The Heat should also consider adding what would be the oldest player on its roster next season — someone even older than Udonis Haslem, who at the age of 39 still hasn't ruled out returning for one final run with the team.
The Heat should sign 42-year-old Vince Carter, who has already announced that next season will be his own personal version of Dwyane Wade's #OneLastDance retirement tour.
Barry Jackson of the Miami Herald has reported that if the Heat comes calling, Carter would be more than open to making Miami his pre-retirement home. The interest is there on Carter's side. The Heat should consider making the feeling mutual.
On the surface, the move might not make sense to a lot of Heat fans, but a closer, more thoughtful glance shows it might not be all that crazy to welcome Carter into the same off-the-bench role Wade mastered last season. It also makes a ton of sense for the Heat, which will likely see a drop-off in ticket sales and attention following Wade's departure.
The Heat — barring any fruitful trades that would likely include trading away the 13th pick — will be anchored by the contracts of many and the inadequacies of most. More often than not, Wade was the Heat's best player last season. That's equal parts sad and telling. Carter's skills, limited as they may be at his age, would fit nicely into the void left by Wade. Many times last season it was apparent the Heat was in desperate need of someone who had been there before. The team was out of control without Wade calming the pace. Carter could provide the same effect.

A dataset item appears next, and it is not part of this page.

According to r2SCAN meta-GGA, La3PdNi2 [#123] has a ρ of 7.739 g/cm3, a ⟨d_NN⟩ of 3.079 Å, an a-axis lattice constant of 3.568 Å, a unit cell dimension c of 10.79 Å and a first-shell ⟨d⟩ at the La site of 3.265 Å. At the LAK level, scheelite-type LuVO4 [I41/a] (+0.75% shear strain between [001] and [100]) shows a calculated E_g (direct) of 3.053 eV. Experimentally, unstrained LuVO4 (I41/amd) has a band gap of 3.79 eV (normal-incidence reflectance maximum). According to PBE+U, Mg2CdCo2O5 [#1] has a V/N of 10.6 Å³ per atom. According to r2SCAN meta-GGA, Ag3Cl5 [C2/m] (+3% uniaxial strain along [010]) has a V/N of 24.8 Å³ per atom. At the DFT (PBEsol) level, Y2ScZn6Al6 [#69] shows an incompressibility of 90 GPa. At the DSH level, MgVO3 [#63] shows an onset energy of strong light absorption (abs. coeff. 10/μm) of 7.580 eV, a 589 nm reflectivity of 5.446 %, a n(589 nm) of 1.609, an extinction coefficient κ (λ = 589 nm) of 0.000, a n(193 nm) of 1.759 and an extinction coefficient κ (λ = 193 nm) of 0.000. According to DFT (PBEsol), MoCo3B2 [#191] has a lowest Γ-point phonon frequency excluding acoustic modes (imaginary reported as negative) of 80.25 cm-1. According to rev-vdW-DF2, CrFBr2 [#71] (in the unit cell of CrFCl2) has a maximum local spin moment of 2.817 Bohr magnetons, a magneto-crystalline anisotropy energy per atom (positive values indicate an easy axis) of 0.024 meV atom⁻¹, a MCA energy density (+ easy axis, − easy plane) of 0.208 MJ/m³ and an orbital magnetic moment of the most magnetic element of -0.002 Bohr magnetons. According to vdW-DF3-opt1, NbMoCo [P1] (remark: doubtful: it includes the strain energy of another functional's geometry) has a total-energy difference E − E(ordered I4mm) of 59.01 meV atom⁻¹. At the r2SCAN+rVV10 level, W2MoS4Te2 [Cm] (remark: doubtful: it includes the strain energy of another functional's geometry) shows a ΔH_f of -0.68 eV per atom. According to HSE06 hybrid DFT, Ru3Pt2NiAl2 [P4/mmm] has a mean density of states in a window of roughly ±0.2 eV centred on E_F of 0.588 states/eV per atom. At the HSE06+D3 level, Kr [#225] shows a calculated energy band gap of 8.65 eV. Experimentally, Kr (solid, Fm-3m) has a band gap of 11.6 eV (single crystal). At the HSE06 hybrid DFT level, Au2ScAsSe4 [#82] shows an electron effective mass of 0.41 m_0. According to HSE06 hybrid DFT, SrHg2P2 [#164] (remark: doubtful: it includes the strain energy of another functional's geometry) has a ΔH_f of -0.43 eV per atom. According to PET-OMAD-S+D3(BJ) (machine-learned potential), ZrPt2SSe5 [Cm] (remark: doubtful: it relaxed to a cell whose proportions differ from the given one's by over 8%) has a V/N of 19.7 Å³ per atom. According to PBEsol+SOC, ZrTiNbSb [#139] has a mean density of states in a window of roughly ±0.2 eV centred on E_F of 0.721 states/eV per atom. According to MS1, Ga4B3As7 [#160] (biaxially strained by -2% in the (0001) plane) has a calculated E_g (direct) of 0.746 eV. At the r2SCAN meta-GGA level, VNi5 [#12] shows a ΔH_f of -0.13 eV per atom. According to LDA (VWN), Fe6AlGe [#187] (ISPIN = 1) (remark: doubtful: it includes the strain energy of another functional's geometry) has a total energy with respect to the ferromagnetically initialised solution of 102.2 meV per Fe atom. At the r2SCAN meta-GGA level, Ta3Ge [#82] (biaxially strained by -1.5% in the (001) plane) shows a relative change in the (001) interplanar spacing of 1.358 %. According to rVV10, ZrTaNbMoS8 [Pmm2] has a V/N of 20.4 Å³ per atom. According to PBEsol+SOC, Fe7InN2 [Fm-3m] has a mean density of states in a window of roughly ±0.2 eV centred on E_F of 1.274 states/eV per atom, a maximum local spin moment of 2.960 Bohr magnetons and a magnitude of the largest atomic orbital magnetic moment of 0.097 Bohr magnetons. According to HSE06 hybrid DFT, CdZnSSe [#186] (in the unit cell of MgZnSSe) has a calculated E_g (direct) of 2.490 eV and a median of the energy distribution of optical transitions of 7.114 eV. In experiments on Cd0.5Zn0.5S0.5Se0.5 (wurtzite, P63mc), the band gap is 2.45 eV (film, 300 K, optical transmission). At the HLE16 level, RbBrI6 [#166] shows a hole effective mass m_h* harmonically averaged over directions of 2.334 m_0.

The Heat will also be a squad filled with youth. Besides the three core players and a new, wet-behind-the-ears draft pick, it's likely other large roles will be filled by guys such as Derrick Jones Jr. (age 22), Duncan Robinson (age 25), and possible even Yante Maten (age 22) if the Heat goes full youth-movement. That leaves relative veterans such as Dion Waiters (age 27) and Hassan Whiteside (age 29) to lead a team full of up-and-comers and rookies. Haslem is likelier to retire than to return, it seems. Vince Carter's leadership, at the very least, would be worth the price of his contract.
Really, with a season that is unlikely to provide anything in the way of true contention, Miami Heat fans and the NBA could do worse than seeing a Hall of Fame player and one of the best to ever play the sport finish with one of the classiest franchises in basketball. Carter saw how the Heat handled Wade's goodbye. Though his farewell likely wouldn't bring the same attachment in Miami, it certainly would be handled with the same carefulness, thoughtfulness, and class.
Heat fans should be interested in being a part of that next season. With the team waiting out salary-cap hell to get to a better place, it could do much worse than being a part of another Hall of Famer's series finale.